Merrilee Asla Lee has always had a soft heart for helping animals. But she never imagined that her journey to help animals would lead her to become an artist.

“This is something that in my meditations I’ve been told to do,” said the Ridgefield resident. “I do this, and I give all the profits to animal rescue,” she said of her colorful paintings.

Lee had never considered herself an artist, or even pursued art as a hobby. She had done some beading in the past, she said, her venture into the creative world. But then, “in November, I went out and bought acrylics and started painting,” she said.

Only months later, Lee has artwork on display at multiple restaurants and boutiques around Clark County and Portland. She has sold 12 pieces so far, she said.

Lee offers her artwork for sale with a twist; all of the profits raised are donated to animal rescue organizations. She lists the groups which have received funds from her artwork sales – Horse Haven, Ripley’s Foundation, Adopt-A-Horse Program, and Battle Buddies, to name a few.

“I didn’t pick one particular group; that didn’t feel like what I was supposed to do,” she said.

Lee’s vibrant paintings are a reflection of her love for color. Many of her paintings feature horses, but she recently sold a brightly hued creation featuring her Chinese pug, Zen.

Lee loves all of the animals, but she resonates most with horses, she said. “My husband and I both had a rescue horse.” The horses lived in her backyard pasture for 25 years, and she was a regular rider on area trails.

She adopted her horse, Fire, as a 7-month-old foal who was so neglected his halter had begun growing into the bones of his head.

“We were so connected I had to be careful what I thought,” she laughed.

Her husband’s horse was also rescued from a bad situation, and both equines found a home for life with Lee.

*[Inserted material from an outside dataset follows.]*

Computed values

ordered Ba0.25Sr0.375Ca0.375 [R32, no. 155] | r2SCAN | cell volume per atom 55.6 Å^3/atom
VRh6Sn [P4/mmm] | r2SCAN | interband contribution to ε2 at 3 eV 18 | interband contribution to ε2 at 5 eV 6.1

Lee also opened her home to a rescued Doberman Pinscher named “Sky.” He had been chained in a backyard and looked like a skeleton, she said. “Children were shooting him with BBs, and you could see every bone in his body.”

After the horses reached the end of their lives, Lee and her husband “downsized” from their farm to a house in Ridgefield, and Zen the pug is their canine companion.

“He’s so sweet and low maintenance,” Lee said of Zen.

Lee’s creative process starts with photographs she takes herself of animals. After making an inkjet print, she starts to paint over it with richly colored acrylic paints.

She didn’t just dive in blindly. Her brother is an artist, she said, and he proffered advice on products and techniques. For example, every piece of art has a protective coating applied when it is finished, to protect her work.

Lee offers canvas-printed reproductions of her work for sale, so she can keep it affordable for more buyers. “I want a low price point,” she emphasized. “I can sell a piece for $85 and still make money to give away.”

She hopes to grow her art business, so she can help more animals. “I want to get better at selling more art,” said Lee. “What does it take to be more visible at art, so I can give away more?” she asked.

Lee says that one of the unexpected benefits of her new mission is all of the people she has met who are quietly making a difference. “It’s amazing what people are doing,” she emphasized.

During the month of October, Lee’s artwork is on display at Lava Java, 2 South 56th Place, in Ridgefield.